8. “Can you walk me through how you run your QBRs?”
Sometimes, customer success is about offering a high-touch engagement to selected accounts. Many SaaS companies offer an executive sponsorship program or quarterly business reviews (QBRs) to key accounts in order to demonstrate the value they are getting out of using your product.
And how well a CS team runs its QBRs says a lot about your commitment to the customers. A lot of young startups, for instance, might not even have a QBR process to begin with. But it becomes important once your company earns a few big-ticket clients who you want to retain for a lifetime.
The first Head of Customer Success should have QBRs as part of their account enrichment strategy—especially if you are planning to move upmarket. A lot of mid-market and enterprise customers expect a white-glove service that can act as differentiation between you and your closest competitor.
This question is, therefore, important to understand if the candidate has experience handling mid-market and enterprise level accounts. An experienced Head of Customer Success will be able to walk you through their current process and give you the logic behind it. You’ll often clearly see the difference between the ones that have run QBRs and the ones that talk about it as a to-do.
All said, if they have a contradictory take about QBRs, that’s an interesting proposition too.

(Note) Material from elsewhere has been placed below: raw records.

Relaxed structures from a DFT study of interstitial O at the coincidence interface of Al3Sc(111) with two sheets of graphene

They can include metastable forms and reference structures, such as a clean host or a free molecule. Learned potentials proposed many of the starting structures, and made any amorphous part.

A periodic cell (Al54C64OSc18), relaxed in r2SCAN+rVV10 with the first 44 atoms held:
137
Lattice="8.6554 4.9972 0 -8.6554 4.9972 0 0 0 22.6063" pbc="T T T"
C -0.731 1.244 16.466
C 2.155 1.244 16.472
C -2.894 2.493 16.453
C -0.009 2.493 16.47
C 1.433 2.492 16.475
C 4.319 2.493 16.47
C -5.058 3.741 16.466
C -2.172 3.741 16.467
C -0.73 3.742 16.472
C 2.155 3.742 16.477
C 3.598 3.743 16.466
C 6.482 3.743 16.467
C -7.221 4.992 16.475
C -4.337 4.991 16.477
C -2.893 4.991 16.479
C -0.01 4.992 16.477
C 1.433 4.992 16.479
C 4.319 4.992 16.453
C 5.761 4.992 16.453
C 8.646 4.992 16.477
C -5.058 6.242 16.475
C -2.172 6.242 16.477
C -0.73 6.241 16.475
C 2.155 6.242 16.467
C 3.598 6.241 16.453
C 6.482 6.241 16.453
C -2.894 7.49 16.472
C -0.008 7.489 16.477
C 1.434 7.49 16.472
C 4.319 7.49 16.453
C -0.73 8.739 16.479
C 2.155 8.739 16.47
Al -2.2 2.061 20.087
Al 0.738 2.064 20.078
Al -6.503 4.604 20.078
Al -0.728 4.604 20.079
Al 5.04 4.607 20.087
Al -5.081 7.057 20.078
Al -2.149 7.057 20.079
Al 0.686 7.061 20.079
Al 3.625 7.058 20.087
Sc -3.615 4.575 20.22
Sc 2.155 4.575 20.22
Sc 7.925 4.575 20.22
Al -0.738 1.253 2.301
Sc 2.148 1.256 2.296
Al -5.063 3.756 2.302
Al -2.177 3.753 2.302
Al 0.708 3.758 2.302
Al 3.588 3.756 2.3
Al 6.474 3.752 2.305
Al -3.622 6.25 2.301
Sc -0.734 6.254 2.302
Al 2.15 6.256 2.304
Sc 5.034 6.25 2.303
Al 0.702 8.753 2.299
Al -2.174 2.086 4.662
Al 0.708 2.091 4.661
Al 3.59 2.094 4.655
Al -6.509 4.591 4.656
Sc -3.613 4.586 4.655
Al -0.729 4.59 4.664
Sc 2.149 4.601 4.661
Al 5.03 4.584 4.673
Sc 7.91 4.585 4.659
Al -2.184 7.085 4.669
Al 0.709 7.096 4.673
Al 3.595 7.094 4.668
Al 0.667 0.416 7.037
Sc -0.725 2.923 7
Sc 5.006 2.909 7.036
Al 2.14 2.97 7.035
Al -5.072 5.43 6.955
Sc 2.152 7.957 7.034
Al -3.605 2.963 7.051
Al -2.199 5.396 7.057
Al 0.739 5.421 7.056
Al 3.572 5.44 7.052
Al 6.5 5.401 7.055
Al -0.756 7.938 7.053
Sc -0.719 6.239 9.346
Sc 5.065 6.265 9.344
Al 3.535 3.857 9.418
Sc -6.45 6.237 9.357
Al 0.601 8.767 9.42
Al -0.724 1.226 9.518
Al -4.971 3.663 9.536
Al -2.097 3.72 9.521
Al 0.749 3.775 9.529
Al 6.492 3.756 9.539
Al 2.168 6.26 9.538
Al -3.48 6.24 9.552
O -4.882 5.328 10.253
C 0.052 0.049 13.143
C -2.11 1.299 13.13
C 0.773 1.298 13.138
C 2.216 1.297 13.138
C -4.276 2.549 13.135
C -1.39 2.548 13.139
C 0.052 2.548 13.14
C 2.937 2.548 13.13
C 4.38 2.547 13.133
C -6.439 3.798 13.146
C -3.554 3.798 13.15
C -2.111 3.798 13.148
C 0.774 3.797 13.142
C 2.216 3.798 13.136
C 5.102 3.797 13.13
C 6.544 3.797 13.139
C 2.937 5.046 13.133
C 4.38 5.046 13.124
C 7.265 5.046 13.139
C -3.554 6.294 13.148
C 0.774 6.296 13.15
C 2.216 6.296 13.141
C 5.101 6.296 13.12
C -1.39 7.545 13.15
C 2.937 7.545 13.141
C 0.773 8.794 13.145
C -5.717 5.046 13.154
C -4.276 5.046 13.16
C -1.39 5.046 13.155
C 0.052 5.047 13.152
C -2.111 6.295 13.153
C 0.052 7.545 13.15
Al 0.732 0.431 22.513
Al -3.619 2.886 22.517
Al 2.151 2.887 22.515
Al -5.081 5.427 22.515
Al -2.152 5.43 22.515
Al 0.689 5.429 22.516
Al 3.616 5.429 22.516
Al 6.459 5.427 22.516
Al -0.733 7.884 22.517
Sc -0.732 2.916 22.577
Sc 5.037 2.916 22.58
Sc 2.151 7.915 22.58

A slab (Al54C64OSc18), relaxed in r2SCAN+rVV10 with the first 44 atoms held:
137
Lattice="8.6554 4.9972 0 -8.6554 4.9972 0 0 0 32.02" pbc="T T F"
C -2.894 2.493 9.842
C 4.319 4.992 9.841
C 5.761 4.992 9.842
C 3.598 6.241 9.842
C 6.482 6.241 9.841
C 4.319 7.49 9.841
C -0.731 1.244 9.855
C 2.155 1.244 9.86
C -0.009 2.493 9.859
C 1.433 2.492 9.864
C 4.319 2.493 9.859
C -5.058 3.741 9.855
C -2.172 3.741 9.856
C -0.73 3.742 9.86
C 2.155 3.742 9.866
C 3.598 3.743 9.855
C 6.482 3.743 9.856
C -7.221 4.992 9.864
C -4.337 4.991 9.866
C -2.893 4.991 9.867
C -0.01 4.992 9.865
C 1.433 4.992 9.867
C 8.646 4.992 9.866
C -5.058 6.242 9.864
C -2.172 6.242 9.865
C -0.73 6.241 9.863
C 2.155 6.242 9.856
C -2.894 7.49 9.86
C -0.008 7.489 9.865
C 1.434 7.49 9.86
C -0.73 8.739 9.867
C 2.155 8.739 9.859
Al -2.2 2.061 13.476
Al 0.738 2.064 13.467
Al -6.503 4.604 13.467
Al -0.728 4.604 13.467
Al 5.04 4.607 13.476
Al -5.081 7.057 13.467
Al -2.149 7.057 13.467
Al 0.686 7.061 13.467
Al 3.625 7.058 13.476
Sc -3.615 4.575 13.609
Sc 2.155 4.575 13.609
Sc 7.925 4.575 13.609
C -2.085 1.283 6.482
C 0.799 1.283 6.484
C -4.249 2.533 6.482
C -1.364 2.532 6.483
C 0.079 2.533 6.484
C 2.963 2.532 6.484
C -6.413 3.782 6.484
C -3.528 3.782 6.483
C -2.085 3.782 6.483
C 0.799 3.782 6.484
C 2.243 3.782 6.484
C 5.127 3.782 6.483
C -8.577 5.031 6.484
C -5.692 5.031 6.484
C -4.249 5.031 6.484
C -1.364 5.031 6.484
C 0.079 5.031 6.484
C 2.963 5.031 6.483
C 4.407 5.031 6.482
C 7.291 5.031 6.483
C -6.413 6.281 6.484
C -3.528 6.28 6.484
C -2.085 6.281 6.484
C 0.799 6.28 6.484
C 2.243 6.281 6.483
C 5.127 6.28 6.481
C -4.249 7.53 6.484
C -1.364 7.529 6.484
C 0.079 7.53 6.484
C 2.963 7.529 6.483
C -2.085 8.779 6.483
C 0.799 8.779 6.484
Al 0.732 0.429 15.909
Al -3.619 2.886 15.91
Al 2.151 2.886 15.909
Al -5.082 5.426 15.908
Al -2.154 5.427 15.909
Al 0.688 5.427 15.908
Al 3.615 5.428 15.91
Al 6.458 5.426 15.909
Al -0.733 7.882 15.909
Sc -0.732 2.915 15.972
Sc 5.037 2.915 15.972
Sc 2.152 7.912 15.975
Al -0.733 1.252 18.307
Sc 2.151 1.253 18.301
Al -5.061 3.754 18.305
Al -2.18 3.752 18.308
Al 0.709 3.754 18.306
Al 3.589 3.756 18.307
Al 6.479 3.753 18.307
Al -3.621 6.249 18.308
Sc -0.735 6.251 18.305
Al 2.148 6.25 18.31
Sc 5.034 6.251 18.302
Al 0.704 8.75 18.31
Al -2.178 2.087 20.664
Al 0.705 2.088 20.665
Al 3.588 2.092 20.664
Al -6.507 4.586 20.662
Sc -3.622 4.589 20.678
Al -0.741 4.589 20.677
Sc 2.14 4.592 20.682
Al 5.03 4.588 20.665
Sc 7.915 4.58 20.683
Al -2.178 7.083 20.676
Al 0.699 7.085 20.677
Al 3.59 7.088 20.662
Al 0.69 0.405 23.036
Sc -0.742 2.894 23.004
Sc 5.002 2.939 23.002
Al 3.563 5.425 23.037
Sc 2.169 7.938 23.005
Al -3.609 2.959 23.056
Al 2.129 2.955 23.058
Al -5.033 5.424 23.057
Al -2.198 5.415 23.09
Al 0.72 5.418 23.113
Al 6.486 5.399 23.06
Al -0.736 7.945 23.111
Sc 2.139 1.247 25.325
Sc 5.01 6.27 25.327
Al -4.989 3.81 25.447
Al -0.752 1.199 25.543
Al 0.693 3.707 25.468
Al -2.201 3.756 25.544
Al 3.52 3.791 25.543
Al 6.412 3.782 25.472
Al -3.641 6.253 25.545
Sc -0.716 6.28 25.463
Al 2.191 6.231 25.589
Al 0.697 8.82 25.593
O 0.852 7.183 26.377

A slab (Al54C64OSc18), relaxed in r2SCAN+rVV10 with the first 44 atoms held:
137
Lattice="8.6554 4.9972 0 -8.6554 4.9972 0 0 0 32.02" pbc="T T F"
C -2.894 2.493 9.842
C 4.319 4.992 9.841
C 5.761 4.992 9.842
C 3.598 6.241 9.842
C 6.482 6.241 9.841
C 4.319 7.49 9.841
C -0.731 1.244 9.855
C 2.155 1.244 9.86
C -0.009 2.493 9.859
C 1.433 2.492 9.864
C 4.319 2.493 9.859
C -5.058 3.741 9.855
C -2.172 3.741 9.856
C -0.73 3.742 9.86
C 2.155 3.742 9.866
C 3.598 3.743 9.855
C 6.482 3.743 9.856
C -7.221 4.992 9.864
C -4.337 4.991 9.866
C -2.893 4.991 9.867
C -0.01 4.992 9.865
C 1.433 4.992 9.867
C 8.646 4.992 9.866
C -5.058 6.242 9.864
C -2.172 6.242 9.865
C -0.73 6.241 9.863
C 2.155 6.242 9.856
C -2.894 7.49 9.86
C -0.008 7.489 9.865
C 1.434 7.49 9.86
C -0.73 8.739 9.867
C 2.155 8.739 9.859
Al -2.2 2.061 13.476
Al 0.738 2.064 13.467
Al -6.503 4.604 13.467
Al -0.728 4.604 13.467
Al 5.04 4.607 13.476
Al -5.081 7.057 13.467
Al -2.149 7.057 13.467
Al 0.686 7.061 13.467
Al 3.625 7.058 13.476
Sc -3.615 4.575 13.609
Sc 2.155 4.575 13.609
Sc 7.925 4.575 13.609
C -2.118 1.258 6.485
C 0.767 1.258 6.487
C -4.282 2.507 6.485
C -1.397 2.507 6.486
C 0.046 2.507 6.487
C 2.93 2.507 6.487
C -6.445 3.757 6.487
C -3.561 3.756 6.486
C -2.118 3.757 6.487
C 0.767 3.756 6.487
C 2.21 3.757 6.487
C 5.094 3.756 6.486
C -8.609 5.006 6.487
C -5.725 5.005 6.487
C -4.282 5.006 6.487
C -1.397 5.005 6.487
C 0.046 5.006 6.487
C 2.93 5.005 6.486
C 4.374 5.006 6.485
C 7.258 5.005 6.486
C -6.445 6.255 6.487
C -3.561 6.255 6.487
C -2.118 6.255 6.487
C 0.767 6.255 6.487
C 2.21 6.255 6.486
C 5.094 6.255 6.485
C -4.282 7.504 6.487
C -1.397 7.504 6.487
C 0.046 7.504 6.487
C 2.93 7.504 6.486
C -2.118 8.754 6.487
C 0.767 8.753 6.487
Al 0.732 0.431 15.909
Al -3.617 2.885 15.91
Al 2.153 2.887 15.911
Al -5.083 5.427 15.908
Al -2.153 5.427 15.908
Al 0.69 5.426 15.908
Al 3.618 5.427 15.909
Al 6.461 5.427 15.91
Al -0.732 7.883 15.908
Sc -0.731 2.916 15.976
Sc 5.04 2.914 15.975
Sc 2.153 7.912 15.972
Al -0.735 1.257 18.308
Sc 2.15 1.255 18.306
Al -5.066 3.751 18.308
Al -2.18 3.755 18.305
Al 0.711 3.754 18.306
Al 3.594 3.751 18.309
Al 6.481 3.754 18.306
Al -3.618 6.248 18.305
Al 2.153 6.249 18.306
Sc 5.038 6.249 18.307
Sc -0.732 6.251 18.3
Al 0.706 8.754 18.306
Al -2.179 2.098 20.676
Al 0.706 2.096 20.681
Al 3.597 2.087 20.674
Al -6.514 4.588 20.672
Sc -3.63 4.585 20.665
Al -0.734 4.59 20.666
Sc 2.156 4.584 20.67
Al 5.037 4.582 20.683
Sc 7.917 4.6 20.671
Al -2.175 7.089 20.665
Al 0.705 7.087 20.67
Al 3.588 7.082 20.673
Sc -0.744 2.96 23.048
Al -2.177 5.427 22.97
Al 0.738 5.415 23.049
Sc -3.599 7.904 23.05
Sc 2.134 7.919 23.017
Al -0.731 7.963 23.049
Al 0.667 0.419 23.067
Al 2.164 2.939 23.063
Al -3.64 2.964 23.066
Al -5.049 5.395 23.066
Al 3.561 5.398 23.07
Al 6.492 5.439 23.065
Sc 2.125 1.238 25.347
Sc 4.995 6.265 25.35
Al 0.805 3.763 25.433
Al 6.525 3.858 25.436
Sc -0.805 6.229 25.372
Al -0.758 1.269 25.572
Al -5.157 3.715 25.552
Al -2.28 3.664 25.579
Al 3.574 3.75 25.565
Al -3.768 6.227 25.575
Al 2.13 6.225 25.556
Al 0.657 8.77 25.559
O -2.361 5.332 26.302

A slab (Al54C64OSc18), relaxed in r2SCAN+rVV10 with the first 44 atoms held:
137
Lattice="8.6554 4.9972 0 -8.6554 4.9972 0 0 0 32.02" pbc="T T F"
C -2.894 2.493 9.842
C 4.319 4.992 9.841
C 5.761 4.992 9.842
C 3.598 6.241 9.842
C 6.482 6.241 9.841
C 4.319 7.49 9.841
C -0.731 1.244 9.855
C 2.155 1.244 9.86
C -0.009 2.493 9.859
C 1.433 2.492 9.864
C 4.319 2.493 9.859
C -5.058 3.741 9.855
C -2.172 3.741 9.856
C -0.73 3.742 9.86
C 2.155 3.742 9.866
C 3.598 3.743 9.855
C 6.482 3.743 9.856
C -7.221 4.992 9.864
C -4.337 4.991 9.866
C -2.893 4.991 9.867
C -0.01 4.992 9.865
C 1.433 4.992 9.867
C 8.646 4.992 9.866
C -5.058 6.242 9.864
C -2.172 6.242 9.865
C -0.73 6.241 9.863
C 2.155 6.242 9.856
C -2.894 7.49 9.86
C -0.008 7.489 9.865
C 1.434 7.49 9.86
C -0.73 8.739 9.867
C 2.155 8.739 9.859
Al -2.2 2.061 13.476
Al 0.738 2.064 13.467
Al -6.503 4.604 13.467
Al -0.728 4.604 13.467
Al 5.04 4.607 13.476
Al -5.081 7.057 13.467
Al -2.149 7.057 13.467
Al 0.686 7.061 13.467
Al 3.625 7.058 13.476
Sc -3.615 4.575 13.609
Sc 2.155 4.575 13.609
Sc 7.925 4.575 13.609
O 5.801 6.335 4.989
C -2.089 1.337 6.218
C 5.038 6.334 6.218
C -4.324 2.622 6.448
C -1.382 2.621 6.448
C 4.331 5.05 6.448
C 7.273 5.051 6.449
C 0.037 0.078 6.517
C 0.759 1.336 6.516
C 2.187 1.337 6.523
C 0.037 2.596 6.517
C 2.915 2.587 6.523
C 4.356 2.584 6.505
C -6.462 3.841 6.536
C -3.586 3.834 6.464
C -2.119 3.835 6.464
C 0.755 3.84 6.537
C 2.194 3.83 6.537
C 5.069 3.836 6.463
C 6.536 3.837 6.464
C -5.74 5.084 6.522
C -4.299 5.088 6.505
C -1.406 5.087 6.505
C 0.034 5.084 6.522
C 2.912 5.075 6.517
C -3.574 6.334 6.506
C -2.132 6.335 6.506
C 0.762 6.334 6.522
C 2.19 6.335 6.516
C -1.407 7.581 6.505
C 0.034 7.584 6.522
C 2.912 7.593 6.516
C 0.755 8.828 6.536
Al 0.732 0.431 15.909
Al -3.618 2.888 15.911
Al 2.152 2.887 15.91
Al -5.082 5.427 15.909
Al -2.153 5.428 15.909
Al 0.689 5.427 15.909
Al 3.617 5.428 15.91
Al 6.46 5.427 15.91
Al -0.733 7.884 15.91
Sc -0.732 2.916 15.972
Sc 5.038 2.915 15.972
Sc 2.152 7.913 15.972
Al -0.735 1.254 18.307
Sc 2.151 1.254 18.301
Al -5.062 3.753 18.309
Al -2.18 3.754 18.308
Al 0.709 3.753 18.309
Al 3.59 3.754 18.308
Al 6.478 3.753 18.309
Al -3.62 6.251 18.307
Sc -0.735 6.251 18.301
Al 2.15 6.251 18.307
Sc 5.036 6.251 18.302
Al 0.705 8.751 18.307
Al -2.179 2.09 20.669
Al 0.709 2.09 20.67
Al 3.591 2.09 20.669
Al -6.507 4.589 20.67
Sc -3.622 4.59 20.677
Al -0.737 4.589 20.67
Sc 2.148 4.59 20.677
Al 5.034 4.589 20.67
Sc 7.919 4.59 20.677
Al -2.177 7.087 20.67
Al 0.706 7.088 20.669
Al 3.594 7.087 20.67
Sc -0.738 2.928 23.008
Sc 5.032 2.927 23.008
Sc 2.147 7.925 23.008
Al 0.681 0.415 23.068
Al -3.624 2.957 23.067
Al 2.147 2.957 23.067
Al -5.045 5.413 23.068
Al -2.204 5.412 23.068
Al 0.726 5.413 23.068
Al 3.566 5.412 23.068
Al 6.496 5.413 23.068
Al -0.738 7.954 23.067
Sc 2.144 1.268 25.352
Sc -0.741 6.266 25.352
Sc 5.029 6.266 25.352
Al -0.741 1.243 25.52
Al -5.045 3.779 25.52
Al -2.206 3.779 25.52
Al 0.725 3.779 25.52
Al 3.564 3.779 25.52
Al 6.495 3.779 25.52
Al -3.626 6.24 25.52
Al 2.145 6.24 25.52
Al 0.679 8.776 25.52

A slab (Al54C64Sc18), relaxed in r2SCAN+rVV10 with the first 44 atoms held:
136
Lattice="8.6554 4.9972 0 -8.6554 4.9972 0 0 0 32.02" pbc="T T F"
C -2.894 2.493 9.842
C 4.319 4.992 9.841
C 5.761 4.992 9.842
C 3.598 6.241 9.842
C 6.482 6.241 9.841
C 4.319 7.49 9.841
C -0.731 1.244 9.855
C 2.155 1.244 9.86
C -0.009 2.493 9.859
C 1.433 2.492 9.864
C 4.319 2.493 9.859
C -5.058 3.741 9.855
C -2.172 3.741 9.856
C -0.73 3.742 9.86
C 2.155 3.742 9.866
C 3.598 3.743 9.855
C 6.482 3.743 9.856
C -7.221 4.992 9.864
C -4.337 4.991 9.866
C -2.893 4.991 9.867
C -0.01 4.992 9.865
C 1.433 4.992 9.867
C 8.646 4.992 9.866
C -5.058 6.242 9.864
C -2.172 6.242 9.865
C -0.73 6.241 9.863
C 2.155 6.242 9.856
C -2.894 7.49 9.86
C -0.008 7.489 9.865
C 1.434 7.49 9.86
C -0.73 8.739 9.867
C 2.155 8.739 9.859
Al -2.2 2.061 13.476
Al 0.738 2.064 13.467
Al -6.503 4.604 13.467
Al -0.728 4.604 13.467
Al 5.04 4.607 13.476
Al -5.081 7.057 13.467
Al -2.149 7.057 13.467
Al 0.686 7.061 13.467
Al 3.625 7.058 13.476
Sc -3.615 4.575 13.609
Sc 2.155 4.575 13.609
Sc 7.925 4.575 13.609
C 0.082 0.089 6.481
C -2.081 1.338 6.48
C 0.803 1.337 6.481
C 2.246 1.338 6.481
C -4.245 2.587 6.48
C -1.361 2.587 6.48
C 0.082 2.587 6.481
C 2.967 2.587 6.481
C 4.41 2.587 6.481
C -6.409 3.836 6.481
C -3.525 3.836 6.48
C -2.081 3.836 6.481
C 0.803 3.836 6.481
C 2.246 3.836 6.481
C 5.131 3.836 6.48
C 6.574 3.836 6.481
C -5.689 5.085 6.481
C -4.245 5.086 6.481
C -1.361 5.085 6.481
C 0.082 5.086 6.481
C 2.967 5.085 6.48
C 4.41 5.086 6.479
C 7.294 5.085 6.48
C -3.525 6.335 6.481
C -2.081 6.335 6.481
C 0.803 6.335 6.481
C 2.246 6.335 6.48
C 5.131 6.335 6.479
C -1.361 7.584 6.481
C 0.082 7.584 6.481
C 2.967 7.584 6.48
C 0.803 8.833 6.481
Al 0.732 0.431 15.909
Al -3.618 2.888 15.911
Al 2.152 2.887 15.91
Al -5.081 5.427 15.909
Al -2.153 5.428 15.909
Al 0.689 5.427 15.909
Al 3.617 5.428 15.91
Al 6.46 5.427 15.91
Al -0.733 7.884 15.91
Sc -0.732 2.916 15.972
Sc 5.037 2.916 15.972
Sc 2.152 7.913 15.972
Al -0.735 1.254 18.307
Sc 2.151 1.254 18.301
Al -5.062 3.753 18.309
Al -2.18 3.754 18.308
Al 0.708 3.753 18.309
Al 3.59 3.754 18.308
Al 6.478 3.753 18.309
Al -3.62 6.251 18.307
Sc -0.735 6.251 18.301
Al 2.15 6.251 18.307
Sc 5.036 6.251 18.302
Al 0.705 8.751 18.307
Al -2.179 2.09 20.669
Al 0.709 2.09 20.67
Al 3.591 2.09 20.669
Al -6.507 4.589 20.67
Sc -3.622 4.59 20.677
Al -0.737 4.589 20.67
Sc 2.148 4.59 20.677
Al 5.034 4.589 20.67
Sc 7.919 4.59 20.677
Al -2.177 7.087 20.67
Al 0.706 7.088 20.669
Al 3.594 7.087 20.67
Sc -0.738 2.928 23.008
Sc 5.032 2.927 23.008
Sc 2.147 7.925 23.008
Al 0.681 0.415 23.068
Al -3.624 2.957 23.067
Al 2.147 2.957 23.067
Al -5.045 5.413 23.068
Al -2.204 5.412 23.068
Al 0.726 5.413 23.068
Al 3.566 5.412 23.068
Al 6.496 5.413 23.068
Al -0.738 7.954 23.067
Sc 2.144 1.268 25.352
Sc -0.741 6.266 25.352
Sc 5.029 6.266 25.352
Al -0.741 1.243 25.52
Al -5.045 3.779 25.52
Al -2.206 3.779 25.52
Al 0.725 3.779 25.52
Al 3.564 3.779 25.52
Al 6.495 3.779 25.52
Al -3.626 6.24 25.52
Al 2.145 6.24 25.52
Al 0.679 8.776 25.52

Hear them out and form your opinion based on the arguments they make against it.
9. “Suppose the churn is through the roof. What are a few things you would do to remediate the problem?”
This better be a hypothetical question because no SaaS company wants churn to be the only reason for their hiring. But it’s an important question nonetheless—especially for the role of a customer success leader.
Churn is what gives your customer success team fever chills, hurts your recurring revenue numbers, and anything beyond 5% will rock your company’s foundation. As a Head of Customer Success, addressing churn should be one of the biggest priorities. Inevitably, it will also be a key KPI for this role as well as for the entire CS team.
Therefore, asking this question will give you a lot of insights about a candidate’s experience—possibly in a high-churn environment—and qualifications for the role.
The interesting thing about churn is that it’s not always in the CS team’s control. Sure, they can do a dozen things in their capacity to improve customer retention. But that can never compensate for the poor customer experience that takes place in other areas of a customer journey—such as bad customer service or fierce market competition.
The answer to this question usually transcends beyond what customer success can do. The potential candidate can point to a host of reasons, such as:
- Poor customer fit
- Bad sales-to-customer success handoff
- Unmet customer expectations
- Bad product experience
As to the answer pertaining to how to remedy churn, they should ideally suggest analyzing existing customer data to identify what’s causing the problem. Additionally, they should talk about closing the gap between other teams to offer a cohesive customer experience and also to work together to devise an anti-churn strategy.
We hope that the above questions will be helpful next time you are preparing to interview candidates for the role of Head of Customer Success. Our parting message to you is that don’t just limit yourself to the above list. Feel free to come up with your own set of questions that go deeper than just scratching the surface of the candidate’s background and experiences.
Leveraging an interview intelligence is often a good way to not just prepare good interview questions but improve the candidate experience in general.
And remember to have a good mix of questions that can probe the potential candidate about their thinking around setting up processes, managing people, and organizing the right tools for the CS function.
Finally, watch out for quality questions in return and not just smart-sounding answers because the kind of questions someone asks in a conversation says a lot about their ingenuity.